Looking to the long term, the Veracruz offshore area, in shallow waters near the city of Coatzacoalcos, has a potential of about 5.9 tcf in deposits corresponding to the Tertiary and Mesozoic ages. "Deposits are expected to be found between 10,000 and 22,000 meters below the seabed, but we still have little knowledge of the area and exploratory risk is considered high."
There is big, long-term potential for finding gas in the Tampico-Misantla and Salina del Istmo (Marbella) offshore basins. In these areas, exploratory drilling has been very limited, so there is no reliable estimate of potential reserves and risk is also considered high. Moreover, Mexico will need top technology to offset the impact of low gas prices and of high exploratory risk, if it is to develop such areas, says Gonzalez.
Just how soon will Mexico's offshore potential be exploited? Government authorities have stated that there will certainly be no opening to private firms in the exploration and production of oil or natural gas, whether onshore or offshore, during the present government, which means from now until the year 2000.

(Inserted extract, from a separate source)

According to optB86b-vdW, BiAlO3 [Pbam] has a net moment of 0.00 μB/atom.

As measured, TaFeSb (F-43m) has a = 5.938 Å (cubic half-Heusler, ceramic, powder XRD). We ran r2SCAN meta-GGA on half-Heusler TaFeSb (F-43m) and found that its a-axis length is 5.916 Å, its D_calc is 11.50 g/cm3, its average nearest-neighbour interatomic distance is 2.562 Å and its min. internuclear distance is 2.562 Å.
When P substituting for Se (site 1 of 4) in WMoS2Se2 (P3m1) (1 in 12) is calculated with PBE+D3(BJ), the a-axis length is 3.213 Å, the length of lattice vector c is 24.59 Å, the ⟨d_NN⟩ (dopant site, 3-fold coordination) is 2.401 Å and the ΔV_atom/V_atom is -1.172 %.
When substitutional Si on the As site (site 5 of 5) in AlGa3InAs5 (Imm2, No. 44) (x_Si = 20%) is calculated with DFT (PBE), the a-axis length is 4.084 Å, the b-axis length is 4.082 Å, the length of lattice vector c is 29.48 Å, the ⟨d_NN⟩ (dopant site, 4-fold coordination) is 2.471 Å and the ΔV_atom/V_atom is -0.900 %.
We ran DFT (PBEsol) on Sn4GeS3Te2 (Cm, No. 8) and found that its a-axis length is 7.203 Å, its b-axis length is 4.159 Å and its length of lattice vector c is 17.23 Å.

They will probably stick to that promise, even though they have shown their will to contract international service companies, sell the state-owned petrochemical industry, and open up national gas transmission and distribution to the private sector. the reason is that, in this nationalistic nation, where oil expropriation in 1938 is still remembered, the government has been facing very stern public opposition to its pans to privatize the petrochemical industry to the point that it may yet be forced to abandon the endeavor.
Thus, development of offshore oil and gas will likely continue to be dominated by Pemex for now, and the rate of development will be determined either by state budgets, which are usually very frugal, or by whatever stimulus world oil and gas prices might provide.